481 Pa. at 72, 391 A.2d at 1321.
With the procedure for filling vacancies clearly set forth in the contract, along with a grievance and arbitration mechanism for resolution of disputes arising from the terms of the agreement, we must follow the rationale of Pittsburgh Joint Collective Bargaining Committee that the city cannot refuse to abide by provisions for arbitration which were the result of good faith bargaining where to do so "would invite discord and distrust and create an atmosphere wherein a harmonious relationship would virtually be impossible to maintain." 481 Pa. at 74, 391 A.2d at 1322.
Thus here, as in other state and municipal employment relation situations, the aggrieved employee may elect the civil service remedy or the collective bargaining remedy.
[ 67 Pa. Commw. Page 289]
Absent specific contract language limiting review of job application determinations to the Civil Service Commission, we must hold that the arbitrator's decision to assume jurisdiction was rationally "derived from the collective bargaining agreement, viewed in light of its language, its context and any other indicia of the parties' intention." West Jefferson Hills School District v. Jefferson Federation of Teachers, 61 Pa. Commonwealth Ct. 374, 433 A.2d 643, 645 (1981) citing Port Authority of Allegheny County v. Amalgamated Transit Union, 492 Pa. 494, 497, 424 A.2d 1299, 1300 (1981). The state Supreme Court has reaffirmed the policy of broad judicial deference to an arbitrator's determination regarding the arbitrability of the subject matter of a grievance in Scranton Federation of Teachers, Local 11147, AFT v. Scranton School District (No. 413 January Term, 1979, filed April 19, 1982).

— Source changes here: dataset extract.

ωB97X-D3(BJ) predicts that the gas-phase abstraction Co(tmeda)Cl2 + H → Co(CH3N(CH2)CH2CH2N(CH3)CH3)Cl2 + H2 (tmeda: tetramethylethylenediamine) (remark: spin-contaminated) has a q_Co (Hirshfeld, product 1) of 0.19 e.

The city's assertion that the arbitrator had no contractual authority to review the ineligibility determination because that decision had not been re-examined by the Commission on appeal, and was therefore not final, is just an alternate statement of its argument that the civil service appeal process is the proper forum for relief, whether as a substitute for the arbitral process, or as a prerequisite to it.
Finding no error in the arbitrator's conclusion that the job qualification and application dispute was a proper subject of arbitration under the contract, we are precluded from further inquiry into the validity of his subsequent interpretation of its terms. Leechburg Area School District v. Dale, 492 Pa. 515, 424 A.2d 1309 (1981), Port Authority of Allegheny County.
Accordingly, we affirm the order of the common pleas court.
[ 67 Pa. Commw. Page 290]
Now, June 30, 1982, the order of the Court of Common Pleas of Allegheny County, dated July 16, 1981, No. SA 376 of 1981, is affirmed.